Why is Polaris going to use HBM1? Raja pointed towards the extreme cost and expense of building the HBM ecosystem prepping the pipeline for the new memory technology as the culprit and AMD obviously wants to recoup some of that cost with another generation of GPU usage.
 
'VR blah blah VR, VR authoring is hard, here's a card for pro VR authoring, VR, blah, 16TF, VR pro authoring, oh its also the most powerful gaming card, VR, blah, pro authoring, VR'
Lol, kinda reminds you of the Xbone launch doesn't it? TV, TV, TV, Call of Duty, Call of Duty, Call of Duty, TV, TV, halo, TV TV, TV. :)

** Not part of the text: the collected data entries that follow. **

Calculated properties

compound & symmetry & functional & result \\
\hline
Fe5Al6 & Immm & r2SCAN & elastic constant C$_{11}$ 229 GPa; elastic constant C$_{12}$ 87.7 GPa; elastic constant C$_{13}$ 105 GPa; elastic constant C$_{22}$ 198 GPa; elastic constant C$_{23}$ 76.6 GPa; elastic constant C$_{33}$ 204 GPa \\
magnesium selenite (MgSeO$_3$) & Pnma & r2SCAN & elastic constant C$_{11}$ 122 GPa; elastic constant C$_{12}$ 27.4 GPa; elastic constant C$_{13}$ 19.6 GPa; elastic constant C$_{22}$ 215 GPa; elastic constant C$_{23}$ 77.5 GPa; elastic constant C$_{33}$ 175 GPa \\
rhombohedral sodium hexafluoroarsenate & R-3 & r2SCAN & elastic constant C$_{15}$ -6.5 GPa \\
PdPtTe4 & P2/m & r²SCAN+rVV10 & elastic constant C$_{11}$ 61.6 GPa; elastic constant C$_{12}$ 36.4 GPa; elastic constant C$_{13}$ 36.1 GPa; elastic constant C$_{22}$ 146 GPa; elastic constant C$_{23}$ 45.7 GPa; elastic constant C$_{33}$ 140 GPa \\
In$_3$TiSc$_{12}$ & P4/mmm & r2SCAN & elastic constant C$_{11}$ 101 GPa; elastic constant C$_{12}$ 43.4 GPa; elastic constant C$_{13}$ 48.0 GPa; elastic constant C$_{33}$ 100 GPa; elastic constant C$_{44}$ 51.8 GPa; elastic constant C$_{66}$ 51.3 GPa \\
SnGaV$_4$ & P4/mmm & r2SCAN & elastic constant C$_{11}$ 201 GPa; elastic constant C$_{12}$ 76.4 GPa; elastic constant C$_{13}$ 70.1 GPa; elastic constant C$_{33}$ 232 GPa; elastic constant C$_{44}$ 108 GPa; elastic constant C$_{66}$ 101 GPa \\
PuNpNa$_2$N$_4$ & P2/m & r2SCAN & elastic constant C$_{11}$ 102 GPa; elastic constant C$_{12}$ 46.5 GPa; elastic constant C$_{13}$ 42.7 GPa; elastic constant C$_{22}$ 267 GPa; elastic constant C$_{23}$ 91.9 GPa; elastic constant C$_{33}$ 260 GPa \\
BaGa2Ge2O8 & C2/c & r2SCAN & elastic constant C$_{11}$ 121 GPa; elastic constant C$_{12}$ 40.2 GPa; elastic constant C$_{13}$ 60.8 GPa; elastic constant C$_{22}$ 145 GPa; elastic constant C$_{23}$ 47.1 GPa; elastic constant C$_{33}$ 102 GPa \\
MoGa$_2$CaO$_6$ & C2/c & r²SCAN+U & elastic constant C$_{11}$ 222 GPa; elastic constant C$_{12}$ 120 GPa; elastic constant C$_{13}$ 115 GPa; elastic constant C$_{22}$ 217 GPa; elastic constant C$_{23}$ 117 GPa; elastic constant C$_{33}$ 288 GPa \\
orthorhombic NdPd2Si & Pnma, orthorhombic & r2SCAN & elastic constant C$_{11}$ 170 GPa; elastic constant C$_{12}$ 101 GPa; elastic constant C$_{13}$ 95.2 GPa; elastic constant C$_{22}$ 213 GPa; elastic constant C$_{23}$ 90.7 GPa; elastic constant C$_{33}$ 172 GPa \\
V$_6$FeSb$_3$O$_{24}$ & R3 & r²SCAN+U & elastic constant C$_{11}$ 75.9 GPa; elastic constant C$_{12}$ -0.7 GPa; elastic constant C$_{13}$ 23.9 GPa; elastic constant C$_{33}$ 58.3 GPa; elastic constant C$_{44}$ 28.7 GPa; elastic constant C$_{14}$ -3.7 GPa \\
Mg5Se4S & Immm & r2SCAN & elastic constant C$_{11}$ 135 GPa; elastic constant C$_{12}$ 38.3 GPa; elastic constant C$_{13}$ 32.9 GPa; elastic constant C$_{22}$ 129 GPa; elastic constant C$_{23}$ 38.5 GPa; elastic constant C$_{33}$ 134 GPa \\
In$_4$MgCa$_5$ & P4/mmm & r2SCAN & elastic constant C$_{11}$ 49.2 GPa; elastic constant C$_{12}$ 28.4 GPa; elastic constant C$_{13}$ 29.0 GPa; elastic constant C$_{33}$ 46.4 GPa; elastic constant C$_{44}$ 38.6 GPa; elastic constant C$_{66}$ 36.3 GPa \\
Y$_6$SiS$_5$ & C2/m & r2SCAN & elastic constant C$_{46}$ 25.6 GPa \\
C$_4$H$_{20}$FO$_4$P & I4$_1$/a & r²SCAN+rVV10 & elastic constant C$_{11}$ 26.2 GPa; elastic constant C$_{12}$ 15.8 GPa; elastic constant C$_{13}$ 14.5 GPa; elastic constant C$_{33}$ 28.3 GPa; elastic constant C$_{44}$ 7.7 GPa; elastic constant C$_{66}$ 9.5 GPa \\
RbSmSe2 & R-3m & r²SCAN+rVV10 & elastic constant C$_{11}$ 77.8 GPa; elastic constant C$_{12}$ 21.1 GPa; elastic constant C$_{13}$ 24.2 GPa; elastic constant C$_{33}$ 66.9 GPa; elastic constant C$_{44}$ 26.5 GPa; elastic constant C$_{14}$ 10.7 GPa \\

I can only assume they de-emphasize the gaming aspect because they're supply limited (and possibly selling for poor profit margin.) $1.5k is a fat chunk of change, but Nvidia has sold single-GPU cards for that much. This is dual-GPU, watercooled, stacked memory... NV pricing for the same hardware would be like, $3.5k. :LOL:
 
Reading this I understand the contrary, they want to recover part of the investment in HBM1:

Why is Polaris going to use HBM1? Raja pointed towards the extreme cost and expense of building the HBM ecosystem prepping the pipeline for the new memory technology as the culprit and AMD obviously wants to recoup some of that cost with another generation of GPU usage.

You have to watch the video. These are all Ryan's interpretations. HBM1 'pipeline' is no less expensive than HBM2.

It would also make 0 sense for AMD to limit itself to 4GB VRAM in 2016.